Microsoft’s new drive to target Africa – the 4Afrika initiative, as the software giant’s marketing people have styled it – highlights the growing and deserved importance of the continent to global technology players.

Microsoft’s 4Afrika includes two major components. One is the launch, in partnership with Huawei, of a low-cost smartphone, the Huawei 4Afrika, which has been tailored to the African market and, of course, uses the Windows Phone operating system. (The Huawei 4Afrika will reportedly cost about $150, which as an aside is still quite pricey for its intended market.)

The second major component of the 4Afrika program sees Microsoft, somewhat unusually, getting involved in an infrastructure project, in this case a wireless broadband network in Kenya’s Rift Valley that will use white spaces (unused broadcast spectrum) and solar power to bring Internet connectivity to people living in remote, rural areas. Microsoft is working alongside the Kenyan government and local ISP Indigo on the Rift Valley broadband project.

Other elements of the 4Afrika project include a portal for SMEs; a training center that will offer technical and business courses; an AppFactory to encourage the development of African apps for the Windows Store; and a female empowerment portal, aimed at North African women.

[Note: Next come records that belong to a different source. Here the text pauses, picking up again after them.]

Relaxed structures from a DFT study of S at the Σ9 (221)[1-10] symmetric tilt grain boundary in fcc Ag

They can include metastable forms and reference structures, such as a clean host or a free molecule. Learned potentials proposed many of the starting structures, and made any amorphous part.

A slab (120 Ag and 1 S atoms), relaxed in r2SCAN with the first 18 atoms held:
121
Lattice="8.7081 0 0 0 8.7081 0 0 0 39.79" pbc="T T F"
Ag 0.001 1.473 18.087
Ag 2.904 1.473 18.087
Ag 5.806 1.473 18.087
Ag 1.465 7.703 18.662
Ag 4.367 7.703 18.662
Ag 7.27 7.703 18.662
Ag 0.01 5.354 19.275
Ag 2.913 5.354 19.275
Ag 5.815 5.354 19.275
Ag 1.436 1 20.511
Ag 4.339 1 20.511
Ag 7.242 1 20.511
Ag 2.884 3.349 21.125
Ag 5.787 3.349 21.125
Ag 8.69 3.349 21.125
Ag 1.445 5.827 21.699
Ag 4.348 5.827 21.699
Ag 7.251 5.827 21.699
S 8.692 1.242 6.114
Ag 4.336 7.739 6.54
Ag 1.471 7.833 6.48
Ag 7.202 7.835 6.483
Ag 2.85 5.391 7.093
Ag 5.824 5.391 7.095
Ag 8.691 5.405 7.109
Ag 1.452 2.923 7.62
Ag 7.221 2.922 7.616
Ag 4.338 2.986 7.74
Ag 2.915 0.577 8.461
Ag 5.757 0.577 8.462
Ag 8.691 0.533 8.586
Ag 1.443 6.812 9.16
Ag 4.338 6.804 9.169
Ag 7.232 6.813 9.16
Ag 2.86 4.338 9.764
Ag 5.816 4.337 9.768
Ag 8.692 4.332 9.774
Ag 1.447 1.965 10.521
Ag 4.337 1.954 10.516
Ag 7.229 1.965 10.52
Ag 2.882 8.242 11.204
Ag 5.797 8.242 11.202
Ag 8.694 8.244 11.209
Ag 1.435 5.801 11.845
Ag 4.34 5.788 11.815
Ag 7.247 5.798 11.845
Ag 2.896 3.392 12.547
Ag 5.79 3.392 12.546
Ag 8.698 3.388 12.552
Ag 4.345 0.976 13.247
Ag 1.445 0.979 13.261
Ag 7.246 0.98 13.264
Ag 2.9 7.252 13.905
Ag 5.796 7.255 13.906
Ag 8.701 7.262 13.911
Ag 1.45 4.822 14.578
Ag 4.351 4.832 14.573
Ag 7.252 4.822 14.579
Ag 2.905 2.42 15.31
Ag 5.8 2.42 15.309
Ag 8.706 2.419 15.314
Ag 1.451 0.008 15.983
Ag 4.353 0.012 15.977
Ag 7.255 0.007 15.983
Ag 0.004 6.262 16.593
Ag 2.904 6.268 16.596
Ag 5.811 6.266 16.597
Ag 1.456 3.834 17.355
Ag 4.357 3.838 17.352
Ag 7.26 3.834 17.356
Ag 2.89 8.187 22.433
Ag 5.792 8.187 22.431
Ag 8.695 8.187 22.43
Ag 1.434 1.909 23.189
Ag 4.337 1.91 23.189
Ag 7.24 1.91 23.189
Ag 2.888 4.366 23.803
Ag 5.79 4.366 23.804
Ag 8.693 4.366 23.804
Ag 1.435 6.771 24.478
Ag 4.338 6.772 24.478
Ag 7.24 6.771 24.479
Ag 2.885 0.466 25.209
Ag 5.788 0.466 25.209
Ag 8.691 0.465 25.209
Ag 1.434 2.91 25.865
Ag 4.336 2.909 25.866
Ag 7.239 2.909 25.866
Ag 2.883 5.331 26.538
Ag 5.785 5.332 26.538
Ag 8.689 5.331 26.538
Ag 1.43 7.734 27.244
Ag 4.333 7.734 27.243
Ag 7.235 7.733 27.244
Ag 2.879 1.459 27.921
Ag 5.781 1.46 27.922
Ag 8.684 1.459 27.921
Ag 1.425 3.895 28.589
Ag 4.328 3.894 28.588
Ag 7.231 3.895 28.588
Ag 2.876 6.289 29.292
Ag 5.778 6.29 29.292
Ag 8.681 6.29 29.291
Ag 1.423 0.009 29.959
Ag 4.326 0.009 29.959
Ag 7.229 0.009 29.959
Ag 2.875 2.461 30.604
Ag 5.777 2.461 30.604
Ag 8.68 2.461 30.605
Ag 1.423 4.915 31.385
Ag 4.326 4.915 31.385
Ag 7.229 4.916 31.386
Ag 2.874 7.295 32.026
Ag 5.777 7.295 32.027
Ag 8.679 7.294 32.028
Ag 1.422 0.972 32.661
Ag 4.325 0.972 32.661
Ag 7.228 0.972 32.661
Ag 2.874 3.352 33.258
Ag 5.777 3.352 33.258
Ag 8.679 3.353 33.258

A slab (120 Ag and 1 S atoms), relaxed in r2SCAN with the first 18 atoms held:
121
Lattice="8.7081 0 0 0 8.7081 0 0 0 39.79" pbc="T T F"
Ag 0.001 1.473 18.087
Ag 2.904 1.473 18.087
Ag 5.806 1.473 18.087
Ag 1.465 7.703 18.662
Ag 4.367 7.703 18.662
Ag 7.27 7.703 18.662
Ag 0.01 5.354 19.275
Ag 2.913 5.354 19.275
Ag 5.815 5.354 19.275
Ag 1.436 1 20.511
Ag 4.339 1 20.511
Ag 7.242 1 20.511
Ag 2.884 3.349 21.125
Ag 5.787 3.349 21.125
Ag 8.69 3.349 21.125
Ag 1.445 5.827 21.699
Ag 4.348 5.827 21.699
Ag 7.251 5.827 21.699
Ag 1.44 7.707 6.521
Ag 4.342 7.708 6.521
Ag 7.245 7.707 6.522
Ag 2.892 5.327 7.119
Ag 5.793 5.327 7.118
Ag 8.697 5.328 7.119
Ag 1.44 2.942 7.754
Ag 4.343 2.941 7.752
Ag 7.245 2.941 7.753
Ag 2.891 0.562 8.395
Ag 5.794 0.562 8.396
Ag 8.697 0.562 8.395
Ag 1.441 6.816 9.176
Ag 4.343 6.816 9.177
Ag 7.246 6.816 9.178
Ag 2.892 4.363 9.823
Ag 5.794 4.363 9.823
Ag 8.697 4.363 9.823
Ag 1.441 1.936 10.491
Ag 4.344 1.936 10.49
Ag 7.247 1.936 10.49
Ag 2.893 8.249 11.193
Ag 5.796 8.25 11.194
Ag 8.699 8.249 11.193
Ag 1.445 5.814 11.861
Ag 4.348 5.814 11.861
Ag 7.25 5.814 11.862
Ag 2.898 3.38 12.539
Ag 5.801 3.38 12.539
Ag 8.704 3.38 12.539
Ag 1.448 0.978 13.245
Ag 4.351 0.977 13.245
Ag 7.254 0.977 13.245
Ag 2.901 7.263 13.918
Ag 5.804 7.264 13.919
Ag 8.707 7.264 13.917
Ag 1.452 4.821 14.575
Ag 4.354 4.82 14.574
Ag 7.257 4.82 14.575
Ag 0.001 2.418 15.305
Ag 2.903 2.418 15.304
Ag 5.806 2.417 15.305
Ag 1.451 0.013 15.98
Ag 4.354 0.013 15.982
Ag 7.257 0.013 15.981
Ag 0.004 6.264 16.595
Ag 2.906 6.264 16.596
Ag 5.808 6.262 16.597
Ag 1.456 3.834 17.353
Ag 4.358 3.833 17.354
Ag 7.261 3.833 17.353
Ag 2.889 8.189 22.434
Ag 5.793 8.188 22.43
Ag 8.697 8.189 22.435
Ag 1.435 1.911 23.192
Ag 4.337 1.91 23.191
Ag 7.24 1.91 23.19
Ag 2.887 4.368 23.805
Ag 5.79 4.366 23.805
Ag 8.692 4.369 23.805
Ag 1.435 6.774 24.488
Ag 4.337 6.777 24.48
Ag 7.242 6.775 24.481
Ag 2.881 0.469 25.214
Ag 5.787 0.47 25.215
Ag 8.691 0.47 25.216
Ag 1.432 2.911 25.872
Ag 4.333 2.908 25.87
Ag 7.237 2.908 25.871
Ag 2.884 5.334 26.541
Ag 5.784 5.336 26.53
Ag 8.685 5.333 26.539
Ag 4.327 7.743 27.25
Ag 7.233 7.744 27.246
Ag 1.427 7.751 27.265
Ag 2.874 1.462 27.94
Ag 5.78 1.459 27.936
Ag 8.685 1.464 27.939
Ag 1.424 3.893 28.594
Ag 4.331 3.891 28.588
Ag 7.225 3.891 28.591
Ag 2.873 6.299 29.277
Ag 5.778 6.297 29.282
Ag 8.681 6.298 29.277
Ag 1.422 0.032 30.022
Ag 4.317 0.015 29.972
Ag 7.237 0.014 29.972
Ag 5.776 2.464 30.623
Ag 2.868 2.471 30.652
Ag 8.687 2.471 30.652
Ag 1.423 4.903 31.366
Ag 4.324 4.913 31.358
Ag 7.229 4.914 31.359
Ag 2.886 7.263 32.02
Ag 5.776 7.297 32.026
Ag 8.665 7.263 32.021
Ag 1.422 0.875 32.736
Ag 4.334 0.985 32.657
Ag 7.218 0.987 32.655
Ag 5.777 3.404 33.248
Ag 2.976 3.487 33.331
Ag 8.577 3.489 33.331
S 1.421 2.282 34.742

A slab (119 Ag and 1 S atoms), relaxed in r2SCAN with the first 18 atoms held:
120
Lattice="8.7081 0 0 0 8.7081 0 0 0 39.79" pbc="T T F"
Ag 0.001 1.473 18.087
Ag 2.904 1.473 18.087
Ag 5.806 1.473 18.087
Ag 1.465 7.703 18.662
Ag 4.367 7.703 18.662
Ag 7.27 7.703 18.662
Ag 0.01 5.354 19.275
Ag 2.913 5.354 19.275
Ag 5.815 5.354 19.275
Ag 1.436 1 20.511
Ag 4.339 1 20.511
Ag 7.242 1 20.511
Ag 2.884 3.349 21.125
Ag 5.787 3.349 21.125
Ag 8.69 3.349 21.125
Ag 1.445 5.827 21.699
Ag 4.348 5.827 21.699
Ag 7.251 5.827 21.699
Ag 1.44 7.707 6.527
Ag 4.343 7.709 6.528
Ag 7.246 7.708 6.527
Ag 2.892 5.328 7.124
Ag 5.795 5.328 7.125
Ag 8.697 5.329 7.126
Ag 1.441 2.942 7.759
Ag 4.344 2.941 7.756
Ag 7.246 2.942 7.758
Ag 2.892 0.562 8.401
Ag 5.796 0.562 8.401
Ag 8.698 0.562 8.4
Ag 1.442 6.816 9.181
Ag 4.344 6.816 9.182
Ag 7.247 6.816 9.181
Ag 2.893 4.364 9.827
Ag 5.795 4.364 9.828
Ag 8.698 4.364 9.827
Ag 1.442 1.936 10.494
Ag 4.345 1.937 10.494
Ag 7.248 1.937 10.494
Ag 8.7 8.249 11.197
Ag 2.894 8.25 11.197
Ag 5.797 8.251 11.197
Ag 1.445 5.815 11.864
Ag 4.348 5.814 11.866
Ag 7.25 5.815 11.864
Ag 2.899 3.381 12.543
Ag 5.802 3.38 12.543
Ag 8.704 3.381 12.542
Ag 1.448 0.978 13.248
Ag 4.352 0.978 13.248
Ag 7.255 0.978 13.248
Ag 2.901 7.265 13.92
Ag 5.805 7.265 13.92
Ag 8.707 7.264 13.921
Ag 1.452 4.821 14.576
Ag 4.354 4.82 14.578
Ag 7.258 4.821 14.577
Ag 0.002 2.418 15.307
Ag 2.904 2.418 15.306
Ag 5.807 2.418 15.306
Ag 1.451 0.013 15.983
Ag 4.354 0.013 15.983
Ag 7.257 0.013 15.982
Ag 0.003 6.264 16.598
Ag 2.906 6.264 16.598
Ag 5.809 6.263 16.597
Ag 1.456 3.833 17.355
Ag 4.358 3.833 17.354
Ag 7.261 3.833 17.355
Ag 2.888 8.188 22.433
Ag 5.793 8.188 22.432
Ag 8.696 8.189 22.436
Ag 1.437 1.906 23.191
Ag 4.336 1.907 23.189
Ag 7.238 1.906 23.19
Ag 2.886 4.368 23.802
Ag 5.788 4.367 23.801
Ag 8.692 4.364 23.803
Ag 1.433 6.774 24.481
Ag 4.334 6.774 24.479
Ag 7.238 6.772 24.479
Ag 2.883 0.462 25.221
Ag 5.78 0.461 25.217
Ag 8.686 0.468 25.221
Ag 1.427 2.908 25.866
Ag 4.329 2.907 25.859
Ag 7.229 2.909 25.862
Ag 2.873 5.331 26.537
Ag 5.777 5.332 26.529
Ag 8.683 5.332 26.534
Ag 1.422 7.732 27.26
Ag 4.324 7.716 27.262
Ag 7.226 7.729 27.253
Ag 2.869 1.459 27.924
Ag 5.771 1.457 27.915
Ag 8.673 1.465 27.937
Ag 1.419 3.897 28.592
Ag 4.319 3.891 28.573
Ag 7.221 3.898 28.584
Ag 2.862 6.276 29.317
Ag 5.778 6.262 29.31
Ag 8.676 6.284 29.299
Ag 1.419 0.028 29.969
Ag 7.215 0.016 29.957
Ag 4.319 8.706 29.951
Ag 2.873 2.475 30.609
Ag 5.753 2.464 30.592
Ag 8.672 2.484 30.602
Ag 1.418 4.897 31.414
Ag 4.321 4.925 31.405
Ag 7.232 4.906 31.4
Ag 2.84 7.312 32.036
Ag 5.776 7.301 32.022
Ag 8.677 7.312 32.004
Ag 4.303 0.973 32.634
Ag 7.188 0.939 32.66
Ag 1.413 1.013 32.675
S 8.485 3.135 33.202
Ag 2.945 3.367 33.283
Ag 5.779 3.355 33.288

A lot of this is reminiscent of the activities that Microsoft’s arch-rival Google already has underway in Africa. Low-cost smartphones based on Google’s Android OS – such as the Huawei Ideos – have proved very popular in African markets, notably Kenya. Google is involved in network projects in Africa, such as the Wazi wifi service, again in Kenya. Google has a project to help small businesses in Africa to get online. Google has also worked hard to make its core search service available in African languages, and to encourage the creation of local content for YouTube.

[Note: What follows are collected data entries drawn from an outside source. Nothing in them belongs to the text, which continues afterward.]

Relaxed structures: In0.9375Ga0.0625As0.9375Sb0.0625/In0.5Al0.5As0.3125Sb0.6875 on InAs(001)

Each layer is strained to the substrate's lattice, and an alloy is one quasirandom cell.

Bulk In0.5Al0.5As0.3125Sb0.6875, strained in its (001) plane (8 Al, 5 As, 8 In and 11 Sb atoms), relaxed in r2SCAN+rVV10:
32
Lattice="8.6069 0 0 0 8.6069 0 0 0 12.5945" pbc="T T T"
Al 0.041 4.323 0.856
Al 4.268 4.332 0.881
In 0.134 8.582 0.917
Al 4.142 8.57 0.978
Sb 6.474 4.398 2.344
Sb 6.377 8.533 2.443
Sb 2.139 4.294 2.454
As 2.227 0.022 2.561
Al 2.09 6.536 3.898
Al 2.168 2.092 3.987
Al 6.551 6.426 4.013
In 6.423 2.205 4.066
As 0.053 6.45 5.311
As 0.132 2.158 5.395
Sb 4.278 6.356 5.41
As 4.149 2.264 5.492
In 4.264 0.072 6.943
In 0.126 4.325 6.938
In 0.054 8.585 6.869
Al 4.156 4.231 7.007
Sb 6.367 4.278 8.476
Sb 6.481 0.015 8.569
As 2.243 4.383 8.565
Sb 2.139 8.519 8.691
Al 2.193 6.308 10.129
In 2.184 2.274 10.162
In 6.427 2.166 10.284
In 6.412 6.432 10.252
Sb 0.127 6.359 11.788
Sb 0.042 2.234 11.902
Sb 4.162 6.462 11.909
Sb 4.259 2.13 12.024

A superlattice of the two layers (14 Al, 32 As, 1 Ga, 33 In and 16 Sb atoms), relaxed in r2SCAN:
96
Lattice="8.6069 0 0 0 8.6069 0 0 0 37.1589" pbc="T T T"
In 0.046 4.302 0.607
In 4.295 0.055 0.745
In 4.27 4.228 0.708
In 0.023 8.598 0.706
As 6.459 0.01 2.249
As 2.133 4.302 2.234
As 6.483 4.284 2.154
As 2.161 8.601 2.287
In 6.437 6.418 3.743
In 2.165 2.171 3.787
In 6.45 2.183 3.762
In 2.173 6.43 3.797
As 8.604 2.155 5.263
As 8.595 6.45 5.275
As 4.313 2.254 5.354
As 4.318 6.35 5.362
In 4.308 0 6.805
In 8.602 0.015 6.781
Ga 4.307 4.3 6.806
In 8.603 4.287 6.788
As 2.237 4.285 8.232
As 6.368 4.283 8.236
As 2.136 0.02 8.318
As 6.47 0.022 8.323
In 2.086 6.432 9.78
In 6.518 6.434 9.776
In 2.166 2.177 9.863
In 6.436 2.176 9.86
As 4.305 2.156 11.428
As 8.6 2.181 11.394
As 8.601 6.435 11.396
Sb 4.305 6.463 11.437
In 8.599 0.01 12.931
In 8.587 4.303 12.983
In 4.303 0.097 13.063
In 4.314 4.218 13.054
As 2.115 0.032 14.531
As 2.139 4.287 14.528
As 6.481 0.024 14.55
As 6.457 4.293 14.588
In 2.159 6.459 16.032
In 6.444 2.14 16.131
In 2.148 2.165 16.089
In 6.43 6.48 16.101
As 0.012 2.222 17.62
As 0.025 6.405 17.59
As 4.275 2.129 17.696
As 4.256 6.499 17.665
Al 0.025 4.312 18.923
Al 4.27 4.326 18.943
In 0.085 0.014 19.093
Al 4.184 8.606 19.079
Sb 6.466 4.384 20.442
Sb 2.136 4.298 20.525
Sb 6.352 8.559 20.624
As 2.245 0.037 20.655
Al 2.095 6.538 21.995
Al 2.174 2.107 22.098
Al 6.543 6.41 22.131
In 6.418 2.234 22.224
As 0.056 6.449 23.43
As 0.144 2.166 23.534
Sb 4.271 6.354 23.543
As 4.137 2.272 23.643
In 0.057 8.584 25.012
In 4.263 0.07 25.096
In 0.129 4.332 25.088
Al 4.151 4.238 25.161
Sb 6.364 4.28 26.638
Sb 6.484 0.016 26.736
As 2.244 4.382 26.73
Sb 2.139 8.514 26.859
In 2.187 2.275 28.341
Al 2.197 6.298 28.308
In 6.41 6.429 28.435
In 6.425 2.17 28.467
Sb 0.134 6.334 29.974
Sb 0.046 2.25 30.093
Sb 4.158 6.445 30.109
Sb 4.256 2.135 30.23
Al 0.048 4.321 31.682
Al 4.268 4.33 31.717
In 0.154 8.574 31.671
Al 4.133 8.56 31.773
Sb 6.483 4.393 33.192
Sb 6.4 8.506 33.186
Sb 2.138 4.283 33.319
As 2.21 0.008 33.364
Al 2.161 2.05 34.843
Al 2.068 6.549 34.757
Al 6.583 6.461 34.832
In 6.449 2.138 34.85
As 0.039 6.49 36.215
Sb 4.305 6.459 36.209
As 0.109 2.107 36.266
As 4.198 2.125 36.281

So why are Microsoft and Google going to all this effort and expense? Most likely, it is due to the recognition that Africa offers one of the last big growth opportunities for access to the internet and all the products and services that are associated with that: devices; software; applications; content and advertising.

New submarine cables have improved Africa’s previously poor connectivity to the rest of the world in the past few years (although terrestrial connectivity often remains a bottle-neck). 3G and even 4G access networks are being rolled out on the continent. Economic growth and changing consumer behavior mean that there is rising demand for data services including Internet access. And that growth is taking place from a low base, which suggests that there is substantial further growth yet to come.

Some of the projects that Microsoft and Google have underway in Africa might not have an obvious commercial rationale. But helping small businesses to get online and providing broadband in remote areas helps to fulfill these technology giants’ broader aim of encouraging Internet use in Africa. Microsoft and Google are unlikely to complain if such efforts burnish their reputations locally. And along the way Microsoft and Google will be hoping that their websites, software and services are the ones that Africa’s new internet users come to regard as their default choice.